The first half of Body of Lies is a crackerjack spy thriller. Leonardo DiCaprio is Roger Ferris, an up-and-coming operative who can actually speak Arabic. Russell Crowe is his handler back at Langley, driven to track down a terrorist (nefarious, obviously). The two Americans spend a great deal of time talking to each other on the phone, as Ferris criss-crosses the Middle East--starting first in Iraq and then Jordan and Dubai.
As you might imagine from the title, conspiracies and deception are intimated from the very beginning. Is that intelligence chief in Amman all he appears? What about Ferris’s new assistant? Is he on the up and up? And should Ferris really be falling in love with a Jordanian woman who lives in a Palestinian refugee camp? Of course, those of us who’ve seen these kinds of movies before will suspect Russell Crowe from the beginning.
The film, though, is more in the Tony Scott blowing-stuff-up mode than John le Carre’s cerebral approach. But Ridley Scott directs set pieces more effectively than his brother, incorporating high-tech surveillance footage and old-fashioned explosions into taut, urgent chases and confrontations that aren’t marred by ridiculously convoluted editing. This being a modern-day spy story, the Internet is also a primary location, though Hollywood still hasn’t learned how to make those kinds of encounters exciting (“now send emails to all his associates!!”).
The movie raises some interesting political issues early on, but those are quickly ignored for standard-issue espionage. Still, Scott and his editor Pietro Scalia move things along, offering just enough information to keep us guessing. That is, until the film’s final act when the guessing turns into head scratching.
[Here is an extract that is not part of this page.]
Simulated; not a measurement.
{"formula": "BaSrSb2", "space_group": "P-62m", "property": "spin–orbit splittings at the band edges", "method": {"name": "r²SCAN with spin–orbit coupling", "program": "dft", "known_error": "In our tests on 11 semiconductors with no atom heavier than tellurium, r²SCAN's split-off energies were typically 5% under the measured ones (in Carrier and Wei, arXiv:cond-mat/0403409), while its gaps are usually too narrow, and its spin splittings have had only one test against measurement (Sakano et al., arXiv:1205.3005)."}, "notes": ["The bands, and so the gap, were made self-consistent with spin–orbit coupling, with no atom moved.", "The remaining notes are on the crystal's structure and ground state.", "With spin–orbit coupling a gap in r²SCAN+rVV10 is usually too narrow, so it needn't be nearer the real one than the gap without."], "caution": "The crystal's structure or ground state is in some doubt; see the notes after the results.", "structure": {"cell": {"a": 9.018, "c": 6.819}, "sites": [["Ba", "3f", 0.3526, 0, 0], ["Sr", "3g", 0.6843, 0, 0.5], ["Sb", "2e", 0, 0, 0.2154], ["Sb", "4h", "1/3", "2/3", 0.2887]], "relaxed_in": "r²SCAN+rVV10", "starting_structure": "a calculated one from the Open Quantum Materials Database"}, "values": {"r²SCAN_gap_without_the_coupling_eV": 0.36, "r²SCAN_gap_with_the_coupling_eV": 0.2, "valence_top_at": "Γ", "conduction_bottom_at": "A", "valence_spin_splitting_meV": 0, "valence_spin_splitting_coefficient_α_eV_Å": "under 0.05", "conduction_spin_splitting_meV": 0, "conduction_spin_splitting_coefficient_α_eV_Å": "under 0.05"}, "ground_state": {"method": "r²SCAN+rVV10", "program": "dft", "energy_above_hull_meV_per_atom": 14, "magnetic_order": "none"}, "notes_on_the_results": {"notes": ["Without the coupling, neither edge is a threefold level that lies clear of the other bands, so no split-off energy is given.", "Spins at the valence edge: the band's two branches lie within 1 meV of each other. Near Γ they have no splitting that is linear in k, or one with a coefficient under 0.05 eV Å. The fit gives about 0.038, which is too small to be resolved here.", "Spins at the conduction edge: the band's two branches lie within 1 meV of each other. Near A they have no splitting that is linear in k, or one with a coefficient under 0.05 eV Å.", "The remaining notes are on the crystal's structure and ground state.", "In r²SCAN+rVV10, a gap as narrow as this crystal's is often half the real one, or less."]}, "run_times": {"this_property": ["r²SCAN single point, 2 runs (12 atoms): 21 s (36 k-points) and 22 s (96 k-points) on 4 vCPUs (AMD EPYC).", "r²SCAN single point with band energies (12 atoms, 80 k-points, bands at 35 k-points): 12 s on 16 vCPUs (AMD EPYC).", "r²SCAN single point with band energies (12 atoms, 80 k-points, bands at 9 k-points): 26 s on 4 vCPUs (AMD EPYC).", "r²SCAN+SOC single point with band energies (12 atoms, 36 k-points, with a search for the band edges over many further k-points): 74 s on 16 vCPUs (AMD EPYC).", "Together these used 28 vCPU-minutes."]}}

The problem is that the film does such a good job of establishing Ferris’s motives early on that we don’t believe the story when his motives suddenly change. I spent far too much of the final 45 minutes asking, “Why is he doing that?,” and not coming up with a satisfactory answer. Indeed, a couple decisions are absolutely inane, but the movie hopes we won’t notice. This all culminates with a climactic scene that is both gratuitous and unconvincing. It’s all relatively watchable, but I’d be lying if I said I wasn’t a bit disappointed.